I am currently working on my 1984 ATC 250R project bike. I bought this bike off a co-worker who had intentions of rebuilding it. He ordered a pile of new parts and started rebuilding. He then had to move away for work and it sat for 5 years. When I purchased it off him i finished the motor rebuild and got the thing moving and stopping. The bike came with the wrong carb ( a keihin 37mm code 37 AAWL) I managed to get the bike idle properly with this carb but it is starving for fuel at high revs, and idles high when slowing down from moving. I ordered a carb off ebay that said was a stock carb off an 84 ( keihin 30mm code 30 AAVG), and only got around to cleaning it up today. Upon installing I found this carb does not fit the intake and air box boots. It is smaller on both sides. I was wondering would someone know the correct carb for this bike? or am I better off trying to make the 37mm work (which will be difficult since it is such a weird size carb).

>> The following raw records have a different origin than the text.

## orthorhombic ordered Sn₀.₅Ge₀.₅Se (Cmc2₁, #36)
rev-vdW-DF2 results
average volume per atom: 25.7 Å³ per atom

## monoclinic Ga₂TiO₅ (C2/c, #15), uniaxial strain ε = -0.8% along [010]
DFT (PBE) results
lattice constant a: 10.15 Å
unit cell dimension b: 4.989 Å
unit-cell edge length c: 7.076 Å
mass per unit volume: 5.281 g/cm^3
nearest-neighbor distance averaged over all atoms: 1.928 Å
shortest bond length from O to its first coordination sphere: 1.881 Å

## GaB5As6 (Pmm2)
MACE-MPA-0 (machine-learned potential) results
average volume per atom: 15.1 Å³ per atom

## cubic DyRh₃C (Pm3̄m, #221)
DFT (PBEsol) results
net spin moment: 0.99 Bohr magnetons per atom

## hexagonal ScTlS₂ (P6₃/mmc, #194), -1.2% (101̄0) biaxial strain
DFT (PBE) results
lowest optical phonon frequency at Γ (imaginary shown as negative): 33.42 cm^-1
orientationally averaged electronic relative permittivity εr,∞: 8.750
static refractive index n(0) averaged over directions: 2.958

## orthorhombic ordered InP₀.₂₅As₀.₅Sb₀.₂₅ (Amm2, #38), [001]–[100] shear strain: +2.25%
DFT (PBEsol) results
ΔE vs. the undeformed cell: 1.474 meV/atom
τ: 0.727 GPa

## tetragonal ordered Sc₀.₇₅Al₀.₂₅N (P4/mmm, #123)
DFT (r2SCAN) results
C33: 418.8 GPa
C44: 190.8 GPa
polycrystalline Poisson's ratio ν (Hill average): 0.189
polycrystalline P-wave velocity: 10.30 km/s
S-wave velocity of the polycrystalline material: 6.379 km/s
θD from the mean sound velocity: 947.7 K

## tetragonal PbSnSeTe (P4/mmm, #123)
SCAN results
average volume per atom: 30.8 Å³ per atom

## cubic Cs₂PtI₆ (Fm3̄m, #225), +1.6% (111) biaxial strain
r2SCAN+rVV10 results
CBM effective mass: 0.37 m_0

## GeZrBi₂Br₂, atomically thin sheet
DFT (PBE) results
enthalpy of formation: -0.37 eV/atom

## AgFeC2O6 (R-3)
PET-OMat-S (machine-learned potential) results
remark: not the ground state
lowest optical phonon frequency at Γ (imaginary shown as negative): 94.20 cm^-1

## cubic AuTl₃ (Pm3̄n, #223)
DFT (PBE) results
average volume per atom: 28.1 Å³ per atom

## hexagonal TaN (P6₃mc, #186)
DFT (PBE) results
enthalpy of formation: -0.77 eV/atom
measured: TaN (phase not stated): formation enthalpy -58.2 kcal/mol (298 K)

## tetragonal GeS₂ (I4̄2d, #122)
GW (G0W0@PBE) results
calculated band gap: 3.52 eV
measured: GeS2 (amorphous): optical gap 3.2 eV (298 K, approximate)

## orthorhombic ordered WGe₀.₅Si₁.₅ (Amm2, #38), uniaxial strain ε = -1% along [100]
DFT (PBE) results
calculated band gap: 0.00 eV

## trigonal ordered ZnSe₀.₅Te₀.₅ (P3m1, #156)
SevenNet-l3i5 (machine-learned potential) results
average volume per atom: 26.7 Å³ per atom

## orthorhombic Ga₄NP₂As (Amm2, #38), at 8 gigapascals
GFN1-xTB (tight binding) results
average volume per atom: 18.6 Å³ per atom

## trigonal ordered Zr₀.₅Ti₀.₅N (P3̄m1, #164)
PW91 results
remark: doubtful: it includes the strain energy of another functional's geometry
enthalpy of formation: -1.67 eV/atom

## O3-NaScO₂, +2.4% strain along [0001], no Poisson relaxation
DFT (PBE) results
ΔE vs. the undeformed cell: 3.253 meV/atom
uniaxial stress σ (positive in tension): 3.873 GPa

## orthorhombic YInGaN₃ (Imm2, #44)
PET-OMAD-S (machine-learned potential) results
average volume per atom: 12.2 Å³ per atom

## cubic Sr₂ZrFeO₆ (Fm3̄m, #225), uniaxial strain ε = +1.6% along [110]
DFT (PBE) results
net spin moment: 0.20 Bohr magnetons per atom

## hexagonal Ag2O (P-3m1), +1% uniaxial strain along [11-20]
DFT (PBEsol) results
average volume per atom: 13.9 Å³ per atom
measured: unstrained Ag2O (Pn-3m): volume 17.50 Å³/atom (diffraction)

## cubic NaBr (Pm3̄m, #221)
DFT-LDA results
directionally averaged hole effective mass (harmonic mean): 0.871 m_0

## trigonal AlAgCu₂ (P3̄m1, #164)
DFT-LDA results
remark: doubtful
electronic DOS in a window of about ±0.2 eV centered on the Fermi energy: 0.268 states/eV per atom

## rhombohedral ordered Hg₀.₅Zn₀.₅S₀.₅Se₀.₅ (R3m, #160), -1% (0001) biaxial strain
DFT (PBEsol) results
lattice constant a: 4.006 Å
unit-cell edge length c: 81.05 Å
mass per unit volume: 6.668 g/cm^3
nearest-neighbor distance averaged over all atoms: 2.425 Å
shortest bond length from Zn to its first coordination sphere: 2.301 Å
maximum first-shell Zn–neighbour separation r_max: 2.449 Å

## orthorhombic NiCu₂Al (Cmmm, #65), -3% (010) biaxial strain
DFT (PBE) results
maximum first-shell Al–neighbour separation r_max: 2.635 Å
perpendicular strain ε⊥ along the (010) normal: 4.496 %

## orthorhombic HfTiNbN₃ (Imm2, #44), [010]–[100] shear strain: +3%
DFT (PBEsol) results
calculated band gap: 0.00 eV

## monoclinic ordered Sn₀.₂₅Ge₀.₂₅Si₀.₅O₂ (P2/m, #10), uniaxial strain ε = +1% along [010]
rigid-ion Morse (force field) results
ΔE vs. the undeformed cell: 0.946 meV/atom
uniaxial stress σ (positive in tension): 3.188 GPa

## HfTiO4 (P-4m2), at 12 GPa
hybrid DFT (HSE06) results
calculated Eg^dir: 4.087 eV

## cubic CsPbBr3 (Pm-3m), +3% shear strain between [110] and [001]
HSE06@PBE results
calculated band gap: 1.94 eV

## monoclinic PtPdCo₂Ge₄ (Pm, #6)
PET-OMat-S (machine-learned potential) results
enthalpy of formation: -0.31 eV/atom

## trigonal LuGaO₃ (P3m1, #156), -1.2% (0001) biaxial strain
DFT (PBEsol) results
mass per unit volume: 8.160 g/cm^3
shortest bond length from Ga to its first coordination sphere: 1.839 Å
maximum first-shell Ga–neighbour separation r_max: 1.920 Å
perpendicular strain ε⊥ along the (0001) normal: 2.255 %
measured: unstrained LuGaO3 (phase not stated): density 8.8 g/cm³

The only thing different from stock on this bike is it has a brand new dg pipe and silencer combo. Any help will be appreciated!

Thanks

Ian

manbearpig
10-30-2014, 10:20 PM
its likely that the stock boots on both ends were stretched out to fit that larger carb. your best bet would be to find a good used (unstretched) intake boot and good used carb to airbox boot and install.

i may have both. PM me.

ianj454
11-01-2014, 02:13 PM
I doubt both were stretched. I bought the reeds and intake boot separately from the bike. I am going to measure both the intake side and air box side of both the carbs

jacobfour
11-14-2014, 12:08 PM
That should be the correct carb. I got a 32mm carb and could barely get oem 30mm intake boot to stretch to fit the 32mm aftermarket carb so I would think u got some different intake boots, some people can heat them up to make em stretch. which by the way do not get mikuni 32mm carb its been a jetting nightmare. Ive herd if go to autozone or O'Reilly's and look at their cold intake section some of those reducer connectors may fit as far as the air box to carb go. but reeds to carb intake boot ull have to find one off ebay. 84-83 was 30mm 81-82 27mm. so make sure u get 83-84 for it to fit.

dibbs
05-19-2016, 11:43 PM
Hey fellas I am new to the thread and it looks like you guys haven't written for a couple of years now. I am having carb problems with my 83 250r. I have taken it out multiple time and have cleaned out the carbs. The floats seem to be working fine. The problem just started a year ago and the carb will just start dumping gas into the muffler, not so much in the actual piston. The carb will stop the gas from leaking until I actually start kicking on it. Once I start kicking on it the gas seem to dump into the muffler where I see puddles under the front and rear of muffler. I was going to just buy a stinkn new carburetor but I am having difficulties finding the right one for the bike. My bike has been bored out to a 310 and I have currently run 350 jets in the carbs and it has done great for about 5 years. Any help would be mucho appreciated!

Thanks - dibbs

deejaycee_2000
05-20-2016, 08:15 AM
When last did you inspect your reeds? ... the 83' 250R carb comes with a 50 pilot and a 130 main, on a big bore I would run 55 pilot and a 210 main ... are you running a 350 main? If you are I think that is your problem right there!

dibbs
05-20-2016, 10:42 PM
Thanks for the reply. I have not checked the reeds. I will pull them and check. I am not the most knowledgeable on the carburetor but I am not sure what the 50 pilot is. I know where it is but not sure of the function. The main jet was at 290 when I received the bike 12 years ago and it blew a piston. I talked with a local bike shop and I decided that I would rather foul a plug and go big and just started out with a 350 main jet instead of running lean and taking out another piston. It has ran great for the last 10 years with the 350 main jet in it so I didn't think that might be the problem. I am willing to listen to an expert because I am willing to learn. Maybe it is worth taking in to have it looked at? The problem is I don't learn that way if you know what I mean!

350for350
05-21-2016, 03:02 PM
50 is the size number on the pilot jet.